Silver yuan coin from China

If genuine, a reader-submitted coin is a silver yuan struck in 1914 by the Republic of China. Along with its condition and silver content, its edge design could play a role in determining its value.

Images from Coin World files.

I found this coin in an old purse and I am wondering what country it is from. It is about the same size and weight as a U.S. silver dollar. I believe that it, too, is silver. What year was it minted and how would a person find its approximate value?

A.O. Wimberley

Austin, Texas

If genuine (and this is a typical concern, with the many Chinese counterfeit coins entering the U.S. market), it appears to be a Republic of China dollar coin, or yuan.

Composed of .8900 silver with an actual silver weight of 0.7554 ounce, that coin weighs a little less, and contains a little less silver, than a U.S. Morgan or Peace silver dollar. It does not bear a Western-style date, but according to the Standard Catalog of World Coins, 1901-2000, all yuan of this type were struck in 1914.

The six Chinese characters above the portrait on the obverse denote it is from that year. Yuan coins of this type but featuring seven Chinese characters were struck from 1918 to 1921.

Collectors who encounter a coin of this type should check its edge. The Standard Catalog lists five different varieties of edge decoration:

? vertical reeding

? circles

? alternating T’s

? plain

? tiny circle in ribbon bow

The values vary depending upon the edge variety, with the circle and alternating T edge varieties commanding a premium over the others.

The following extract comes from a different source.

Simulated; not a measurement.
{"formula": "La6Bi5Se", "space_group": "C2/m", "property": "electric field gradients and quadrupole couplings", "method": {"name": "r²SCAN+rVV10", "program": "dft", "known_error": "In our tests on 74 crystals, 83 quadrupole couplings of various elements lay typically 10% from the measured ones, and within 25% four times in five, though small ones can be far off."}, "notes": ["The gradients are for atoms at rest. Vzz is the tensor's principal value of largest size. A coupling is the size of eQVzz/h, for the isotope's tabulated quadrupole moment Q (Stone, IAEA, INDC(NDS)-0833, 2021, and for Bi arXiv:2503.19488). A site's number counts its element's sites in the structure's order. The gradients are calculated with harder PAW data than usual, which can change the gradients at elements other than Bi by about a tenth.", "Spin–orbit coupling is left out, which can move the gradients at and beside Bi. In our tests it moved some heavy elements' by next to nothing, and Bi's in Bi₂Se₃ by over half."], "caution": "Some of these results are doubtful; see the notes after them.", "values": {"sites": {"La1": {"Vzz_1e21_V_per_m2": 4.14, "asymmetry": 0.03, "isotope": "139La", "quadrupole_coupling_size_MHz": 20.6, "highest_NQR_line_MHz": 4.42}, "La2": {"Vzz_1e21_V_per_m2": 3.91, "asymmetry": 0.02, "isotope": "139La", "quadrupole_coupling_size_MHz": 19.5, "highest_NQR_line_MHz": 4.17}, "Bi1": {"Vzz_1e21_V_per_m2": -2.45, "asymmetry": 0.28, "Vzz_axis": "along b", "isotope": "209Bi", "quadrupole_coupling_size_MHz": 25.0, "highest_NQR_line_MHz": 4.13}, "Bi2": {"Vzz_1e21_V_per_m2": -1.74, "asymmetry": 0.93, "Vzz_axis": "at 47° to its shortest bond (to La)", "isotope": "209Bi", "quadrupole_coupling_size_MHz": 17.7, "highest_NQR_line_MHz": 2.73}, "Bi3": {"Vzz_1e21_V_per_m2": -2.29, "asymmetry": 0.07, "Vzz_axis": "at 54° to its shortest bond (to La)", "isotope": "209Bi", "quadrupole_coupling_size_MHz": 23.4, "highest_NQR_line_MHz": 3.89}, "Se": {"Vzz_1e21_V_per_m2": 0.28, "asymmetry": 0.41}}}, "structure": {"cell": {"a": 8.015, "b": 13.862, "c": 8.012, "beta": 109.46}, "sites": [["La", "4i", 0.2562, 0, 0.7485], ["La", "8j", 0.245, 0.3368, 0.7457], ["Bi", "2a", 0, 0, 0], ["Bi", "4g", 0, 0.3305, 0], ["Bi", "4h", 0, 0.1662, 0.5], ["Se", "2d", 0, 0.5, 0.5]], "relaxed_in": "r²SCAN+rVV10", "starting_structure": "a calculated one from the Alexandria database"}, "ground_state": {"method": "r²SCAN+rVV10", "program": "dft", "energy_above_hull_meV_per_atom": 5, "magnetic_order": "none"}, "notes_on_the_results": {"notes": ["At Bi1, a coarser mesh of k-points changes the gradient by 6%.", "At Bi2, a coarser mesh of k-points changes the gradient by 6%.", "At Bi3, a coarser mesh of k-points changes the gradient by 6%.", "By Löwdin's projections, Bi1's p orbital along the axis of Vzz holds 1.28 electrons, and the two across it 1.29 each on average; Bi2's p orbital along the axis of Vzz holds 1.29 electrons, and the two across it 1.29 each on average; Bi3's p orbital along the axis of Vzz holds 1.29 electrons, and the two across it 1.29 each on average. These counts move charge from anions to cations, so they compare only between sites with like neighbours, and to about 0.03 electron. In our tests an imbalance of under 0.2 electron followed the gradient poorly.", "At La1, La2 and Se, a coarser mesh of k-points may change the gradient by up to a quarter, or by 0.04 × 10²¹ V/m² where it is small.", "Where the asymmetry is near 1, Vzz's sign and axis say little."]}, "run_times": {"this_property": ["r²SCAN+rVV10 single point with electric field gradients, 2 runs (12 atoms, 800 eV cutoff): 49 s (6×6×6 k-mesh) and 2.0 min (8×8×8 k-mesh) on 16 vCPUs (AMD EPYC).", "r²SCAN+rVV10 single point (12 atoms, 6×6×6 k-mesh): 29 s on 16 vCPUs (AMD EPYC).", "Together these used 53 vCPU-minutes."]}}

As with U.S. coins, condition is an important factor in determining the value of a coin.

The reader’s coin has seen some significant circulation wear, and it has discoloration and a decent-sized gouge in the obverse field, impairing its worth and likely keeping it in Very Good condition, and likely no better than Fine.

In VG condition, the Standard Catalog gives values ranging from $13.50 to $18 across all edge varieties. In Fine condition, the price ranges begin to separate, with values of $15 to $60.

These prices, however, were published before the recent jump in the spot price of silver.

The coin’s silver content, about three-quarters of an ounce, has now caused its value to exceed all of the Very Good prices, and some of the Fine prices, listed in the Standard Catalog. At a silver spot price of $35, this coin’s silver content should be worth about $26.

What the reader could get for the coin in the market is difficult to predict. A traditional coin shop in the United States will likely only consider its silver content when making an offer. Selling the coin on eBay could possibly bring a better price.

Coin World’s Readers Ask department does not accept coins or other items for examination without prior permission from staff member Erik Martin. Readers Ask also does not examine error or variety coins. Materials sent to Readers Ask without prior permission will be returned unexamined. Please address all Readers Ask inquiries to or call (800) 673-8311, Ext. 274.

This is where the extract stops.